» HOW TO COMPLETE THIS TASK:
Using the text on the Mediterranean Karst Aquifer Map, please answer these questions:
1. What percentage of the global land surface has karstified carbonate rocks?
2. Which map's workflow did the preparation of MEDKAM generally follow?
3. Which organization's bedrock geology of the Arabian Peninsula was used to complete missing parts?

SOURCE TEXT START

Mediterranean Karst Aquifer Map

Background:
Karst aquifers constitute important freshwater resources, but are challenging to manage and to protect, because of their unique structure and behaviour, representing continuous challenges for research and development. Karstified carbonate rocks occur on 15.2 % of the global land surface (Goldscheider et al. 2020) and are widespread in the Mediterranean region, where groundwater from karst contributes to the freshwater supply of most countries and many big cities, such as Rome, Montpellier, and Beirut.

Groundwater resources in karst aquifers are often hydraulically connected over large areas and particularly vulnerable to contamination. Rapid and turbulent groundwater flow in a network of conduits and caves often results in variable spring discharge and water quality.

Mediterranean Karst Aquifer Map

Map methodology:
The preparation of the Mediterranean Karst Aquifer Map (MEDKAM) generally followed the workflow used for the World Karst Aquifer Map (WOKAM) (Chen et al. 2017). The topographic basis for MEDKAM is the International Hydrogeological Map of Europe 1 : 1,500,000 (IHME1500) (BGR & UNESCO 2019) and its recently digitised extension to North Africa.

To complete missing parts in the North African countries and the Arabian Peninsula, the digital versions of the Quantitative maps of groundwater resources in Africa from the British Geological Survey (MacDonald et al. 2012) and the Bedrock geology of the Arabian Peninsula from the United States Geological Survey (Pollastro 1998) were used.

SOURCE TEXT END
STORED DATA START

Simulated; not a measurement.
{"formula": "(NH4)2SrFe(CN)6·2H2O", "space_group": "C2/c", "property": "Seebeck coefficient against doping and temperature", "of": {"carriers": "electrons"}, "method": {"name": "Boltzmann equation at a constant relaxation time, on HSE06's bands with spin–orbit coupling, as our own script fitted them to its levels and r²SCAN's", "program": "The DFT code and BoltzTraP2 26.3.1", "known_error": "In our only tests with gaps over 1 eV in r²SCAN, on three oxides and TiCoSb, whose gaps reach 2.2 eV, it fell short of all 14 measured coefficients, typically by a third."}, "notes": ["BoltzTraP2 interpolated the bands from 60 k-points that symmetry leaves distinct, and misses further points near the edges by about 4 meV.", "Each mass is that of one parabolic band with as many electrons and the same conductivity or Seebeck coefficient.", "The values without an axis are for grains of all orientations side by side. In so low a symmetry the axes are the conductivity's principal ones, which are found anew at each doping and temperature.", "While one sign of carrier conducts, the coefficient depends on how the relaxation time changes with energy, and not on its length. The second set of values has scattering in proportion to the density of states, which in doped crystals missed measurements by more, nearly always falling short, and sometimes had the wrong sign.", "The highest power factor is sought among the dopings of 10¹⁷ to 10²¹ per cm³ that give the coefficient the carriers' own sign, and leave the Fermi level within 0.5 eV of the gap.", "Doping only moves the Fermi level in the static crystal's bands, which is crude at 10²¹ per cm³. Phonon drag and polarons are left out, and whether the crystal can be so doped or so heated isn't calculated.", "The remaining notes are on the crystal's structure and ground state.", "The gap in r²SCAN+rVV10 is typically 20 to 30% too narrow, by our tests."], "values": {"net_doping_per_cm3": [1e+18, 1e+19, 1e+20, 1e+21], "seebeck_coefficient_microvolt_per_K": {"300 K": [-543, -349, -187, -85], "600 K": [-698, -500, -308, -137], "900 K": [-753, -555, -358, -168]}, "seebeck_coefficient_with_scattering_by_density_of_states_microvolt_per_K": {"300 K": [-447, -251, -64, 60], "600 K": [-580, -382, -186, -12], "900 K": [-650, -451, -254, -67]}, "seebeck_coefficient_by_axis_microvolt_per_K": {"best conducting": {"300 K": [-559, -365, -199, -76], "600 K": [-700, -502, -308, -132], "900 K": [-750, -551, -354, -162]}, "second": {"300 K": [-519, -351, -196, -98], "600 K": [-705, -507, -315, -141], "900 K": [-759, -560, -363, -172]}, "third": {"300 K": [-544, -324, -160, -86], "600 K": [-687, -489, -298, -141], "900 K": [-752, -554, -358, -173]}}, "conductivity_over_relaxation_time_1e18_per_ohm_m_s": {"300 K": [0.017, 0.17, 1.3, 5.8], "600 K": [0.0066, 0.065, 0.62, 4.4], "900 K": [0.0042, 0.042, 0.41, 3.3]}, "conductivity_over_relaxation_time_by_axis_1e18_per_ohm_m_s": {"best conducting": {"300 K": [0.021, 0.21, 1.7, 7.9], "600 K": [0.0086, 0.086, 0.82, 5.8], "900 K": [0.0055, 0.054, 0.53, 4.3]}, "second": {"300 K": [0.015, 0.15, 1.1, 5.8], "600 K": [0.0061, 0.061, 0.58, 4.3], "900 K": [0.004, 0.04, 0.39, 3.3]}, "third": {"300 K": [0.015, 0.15, 1.0, 3.6], "600 K": [0.005, 0.049, 0.46, 3.1], "900 K": [0.0031, 0.031, 0.3, 2.4]}}, "fermi_level_above_the_conduction_band_bottom_eV": {"300 K": [-0.1, -0.04, 0.03, 0.11], "600 K": [-0.3, -0.18, -0.06, 0.08], "900 K": [-0.52, -0.34, -0.16, 0.03]}, "conductivity_mass_in_electron_masses": {"300 K": [1.6, 1.7, 2.2, 4.9], "600 K": [4.3, 4.3, 4.6, 6.4], "900 K": [6.7, 6.8, 6.9, 8.4]}, "seebeck_mass_in_electron_masses": {"300 K": [1.5, 1.5, 1.9, 3.0], "600 K": [2.4, 2.5, 2.5, 2.7], "900 K": [2.5, 2.5, 2.5, 2.4]}, "highest_power_factor_over_relaxation_time_1e10_W_per_m_K2_s": {"300 K": 5.0, "600 K": 8.8, "900 K": 9.6}, "doping_at_that_power_factor_per_cm3": {"300 K": 4e+20, "600 K": 6e+20, "900 K": 8e+20}, "seebeck_coefficient_at_that_power_factor_microvolt_per_K": {"300 K": -128, "600 K": -177, "900 K": -189}, "gap_of_these_bands_eV": 5.86}, "structure": {"cell": {"a": 12.103, "b": 7.413, "c": 15.05, "beta": 106.61}, "sites": [["Sr", "4e", 0, 0.2341, 0.25], ["Fe", "4c", 0.25, 0.25, 0], ["C", "8f", 0.138, 0.0868, 0.935], ["C", "8f", 0.1543, 0.3198, 0.0726], ["C", "8f", 0.1876, 0.4335, 0.9145], ["O", "8f", 0.1913, 0.0635, 0.2538], ["N", "8f", 0.0675, 0.0159, 0.3953], ["N", "8f", 0.0984, 0.3685, 0.1201], ["N", "8f", 0.1107, 0.2423, 0.5738], ["N", "8f", 0.1549, 0.449, 0.3614], ["H", "8f", 0.0594, 0.1545, 0.5976], ["H", "8f", 0.0891, 0.2274, 0.5032], ["H", "8f", 0.0969, 0.3739, 0.5907], ["H", "8f", 0.1959, 0.2077, 0.6021], ["H", "8f", 0.2292, 0.0254, 0.7994], ["H", "8f", 0.237, 0.0644, 0.2104]], "relaxed_in": "r²SCAN+rVV10", "starting_structure": "a measured one from the Crystallography Open Database"}, "ground_state": {"method": "r²SCAN+rVV10", "program": "dft", "energy_above_hull_meV_per_atom": 127, "magnetic_order": "none"}, "notes_on_the_results": {"notes": ["The bands are r²SCAN's, corrected by a fit to HSE06's own levels at 46 k-points. Near the edges the fit misses a point that is left out of it by about 14 meV, on average.", "The bands have a gap of 5.86 eV, against a gap of 4.72 eV in r²SCAN with spin–orbit coupling.", "Within 0.3 eV of their bottom, the conduction bands have minima at Γ (one valley), at the zone-boundary point k = (1, 0, 0) (one valley, 0.07 eV higher) and at a point near k = (0.1, 0, −0.28) (2 valleys, 0.15 eV higher). Here k is in the reciprocal axes of the conventional cell. Near the conduction band's bottom the fit misses one of HSE06's own levels by 61 meV, so a valley there may be only the fit's, and the electrons' masses and coefficients may be well off. Valleys with a barrier of under 15 meV between them count as one."]}, "run_times": {"this_property": ["r²SCAN single point, 2 runs (60 atoms): 13 s (18 k-points) and 18 s (60 k-points) on 16 vCPUs (AMD EPYC).", "r²SCAN single point with band energies, 2 runs (60 atoms, 18 k-points): 11 s (bands at 10 k-points) and 25 s (bands at 53 k-points) on 16 vCPUs (AMD EPYC).", "r²SCAN+SOC single point with band energies, 6 runs (60 atoms, 18 k-points): from 32 s (bands at 5 k-points) to 2.1 min (bands at 21 k-points) on 16 vCPUs, summing to 5.8 min.", "Gaussian-process model of a hybrid's correction to the bands, 4 runs: 1 to 2 s each on 4 vCPUs, summing to 6 s.", "HSE06+SOC single point with band energies, 7 runs (60 atoms, 9 k-points, bands at 6 k-points, light settings): 2.1 to 3.5 min each on 32 vCPUs (Intel Xeon), summing to 20 min.", "BoltzTraP2, band interpolation and Boltzmann transport (60 atoms, 24 bands, 60 irreducible k-points): 8 s on 4 vCPUs (Intel Xeon).", "BoltzTraP2, band interpolation and search for valleys (60 atoms, 24 bands, 60 irreducible k-points): 6 s on 4 vCPUs (Intel Xeon).", "Together these used 12 vCPU-hours."]}}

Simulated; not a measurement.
{"material": "amorphous Sn₅₁Zn₃₅In₁₄ oxide", "nominal_atomic_percent": {"In": 5.43, "O": 61.24, "Sn": 19.77, "Zn": 13.57}, "how_its_cells_were_made": "The learned potential PET-MAD-S 1.6 cooled 6 melts of about 102 atoms (starting temperature 3300 to 3700 K) at 73 to 82 K/ps, with its pressure corrected to DFT's, to 45% of their starting temperature, and then to 300 K in a few ps. VASP, in r²SCAN+rVV10 without spin, then relaxed each glass's atoms and volume at 0 K. Springs kept the hot anions from pairing. So fast a quench leaves more disorder than a real glass has, and the composition may really crystallise or unmix.", "cell": "Number 5 of 6. One cell's values scatter about the glass's.", "atoms_in_the_cell": {"In": 6, "O": 63, "Sn": 20, "Zn": 14}, "structure": {"method": "A learned potential's quench, last relaxed in r²SCAN+rVV10 by our DFT code.", "cubic_cell_side_angstrom": 10.932, "positions_angstrom": {"In": [[10.82, 0.56, 2.83], [5.78, 4.75, 9.87], [1.54, 6.58, 3.17], [5.86, 3.12, 2.64], [5.69, 0.88, 0.38], [9.56, 6.29, 6.21]], "O": [[6.34, 9.59, 7.26], [0.27, 8.49, 7.69], [0.67, 2.53, 2.91], [5.3, 0.81, 9.11], [2.33, 9.66, 10.05], [10.31, 9.31, 10.61], [3.77, 0.7, 1.02], [1.68, 7.21, 10.52], [1.72, 7.6, 5.13], [5.94, 7.13, 5.8], [1.38, 4.5, 9.52], [6.91, 10.06, 1.1], [4.08, 3.4, 9.59], [0.94, 10.0, 3.91], [9.88, 6.73, 9.34], [2.49, 2.63, 7.22], [1.07, 10.69, 1.29], [10.88, 7.51, 2.17], [1.82, 10.32, 6.55], [5.55, 7.67, 1.88], [5.95, 3.44, 7.43], [5.42, 6.03, 8.12], [1.87, 2.56, 0.54], [4.16, 5.7, 0.06], [0.41, 5.56, 7.07], [2.92, 0.91, 3.96], [8.65, 3.09, 5.62], [3.86, 4.85, 5.99], [1.67, 5.11, 1.58], [6.2, 4.22, 4.52], [9.78, 1.51, 0.58], [6.1, 1.1, 2.53], [9.97, 2.79, 8.32], [3.9, 3.57, 2.44], [2.6, 6.86, 8.02], [9.27, 9.88, 2.4], [8.35, 7.83, 7.31], [7.36, 8.81, 3.85], [10.04, 5.06, 4.45], [9.86, 7.87, 4.88], [2.53, 8.28, 2.04], [7.75, 1.42, 7.29], [7.87, 5.19, 6.79], [4.24, 0.98, 6.41], [7.17, 0.12, 5.1], [0.26, 1.81, 5.6], [8.4, 7.51, 1.1], [9.66, 4.38, 0.52], [1.74, 4.92, 4.55], [7.73, 3.89, 9.54], [7.59, 9.04, 9.57], [4.6, 9.36, 4.29], [7.73, 6.35, 3.64], [9.0, 1.2, 3.61], [7.63, 1.0, 10.34], [1.13, 0.99, 9.14], [9.65, 10.22, 5.91], [5.15, 8.4, 9.79], [6.2, 3.09, 0.51], [7.93, 3.47, 2.41], [7.03, 6.5, 10.11], [9.25, 10.66, 8.54], [3.96, 6.43, 3.53]], "Sn": [[8.15, 3.36, 7.66], [6.65, 8.17, 0.34], [9.03, 7.82, 2.96], [6.42, 7.74, 8.25], [2.18, 0.64, 10.81], [9.05, 1.14, 5.63], [5.81, 5.18, 6.32], [8.29, 2.91, 0.37], [2.26, 6.02, 6.22], [7.49, 10.76, 3.11], [9.53, 8.69, 8.84], [5.61, 7.64, 3.9], [8.2, 4.44, 4.1], [0.85, 6.33, 8.93], [0.42, 9.14, 5.61], [2.76, 4.29, 0.06], [7.17, 0.02, 8.6], [2.23, 1.17, 5.79], [4.4, 2.25, 7.95], [0.97, 8.7, 0.78]], "Zn": [[10.11, 1.21, 9.49], [1.44, 10.03, 8.39], [3.64, 4.56, 4.02], [0.32, 3.51, 4.59], [7.94, 9.17, 5.81], [2.66, 2.07, 2.46], [8.86, 6.0, 10.85], [2.89, 9.82, 3.45], [0.23, 3.71, 1.45], [3.36, 7.86, 9.66], [0.93, 3.02, 8.28], [3.85, 6.86, 1.55], [8.92, 10.52, 0.47], [5.32, 10.55, 5.64]]}}, "density": {"method": "The volume that VASP's r²SCAN+rVV10 gave after the learned potential's quench.", "known_error": "It was 4% from the measured density (root mean square) in 45 oxide glasses and dense films.", "g_per_cm3": 6.34}, "thermal_conductivity": {"method": "Calculated by the harmonic theory of Allen and Feldman, in r²SCAN+rVV10 without spin, by our plane-wave PAW DFT code. That relaxed the cell's atoms again at its volume, to 0.003 eV/Å, and found its force constants by perturbation theory, at 500 eV and Γ. They were interpolated to 4×4×4 wavevectors, with the long-ranged forces of the Born charges. A mode's diffusivity sums its couplings to the others by the heat flux, and we gave that sum's delta function a Gaussian's standard deviation of 0.97 meV, which is four spacings of the lower half of the modes. The modes have Bose–Einstein statistics, and the structure is frozen at every temperature. Anharmonicity, the long free paths of sound waves, any electrons' heat and a film's interfaces are left out.", "known_error": "It usually reads low, and it failed its check on films. For about 55 bulk oxide glasses at room temperature, it gave a median 0.8 of the measured value, and 0.65 to 1.1 for eight in ten. About a quarter of those were measured as diffusivities, which we multiplied by our own heat capacities. For 19 oxide and nitride films the median was 0.8 too, but that range was 0.5 to 1.6, and it predicted the changes between one laboratory's films no better than assuming none. In–Zn and In–Ga–Zn oxides read 0.45 to 0.75, and no oxide of Hf or Zr could be checked. Other temperatures are nearly unchecked, and the cold values can be much lower still, as Si₃N₄'s was at 100 K.", "at_300_k_w_per_m_k": 0.798, "along_x_y_and_z_at_300_k_w_per_m_k": [0.776, 0.777, 0.84], "by_temperature_w_per_m_k": {"100 K": 0.439, "150 K": 0.581, "200 K": 0.68, "250 K": 0.749, "300 K": 0.798, "400 K": 0.856, "500 K": 0.889, "600 K": 0.908}}, "dielectric_response": {"method": "Perturbation theory in r²SCAN+rVV10 by our DFT code, on a shifted 2×2×2 mesh, with the ions' part from the harmonic modes at Γ. One soft mode can dominate that part in a cell.", "known_error": "These weren't themselves checked against measurements. In 356 oxide cells both constants were a median 2% above those of a method in VASP, whose static constant erred by about 25% against measured oxides. That one was 1.6 to 1.8 times too high for five of nine films with much La or Zr, and only 0.4 to 0.6 of the four highest measured constants, those of Nb₂O₅, SrTa₂O₆, LaLuO₃ and a bismuth borate.", "electronic_dielectric_constant": 4.29, "static_dielectric_constant": 14.2, "mean_born_charges_e": {"In": 3.31, "O": -2.07, "Sn": 4.0, "Zn": 2.19}}, "run_times": ["r²SCAN+rVV10 relaxation, perturbation theory with a field and Allen–Feldman sums in our DFT code (103 atoms): 679 s on 16 vCPUs (AMD EPYC)."]}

STORED DATA END

» SOLUTION TO THE EXERCISE:
1. 15.2 %
2. The World Karst Aquifer Map (WOKAM)
3. The United States Geological Survey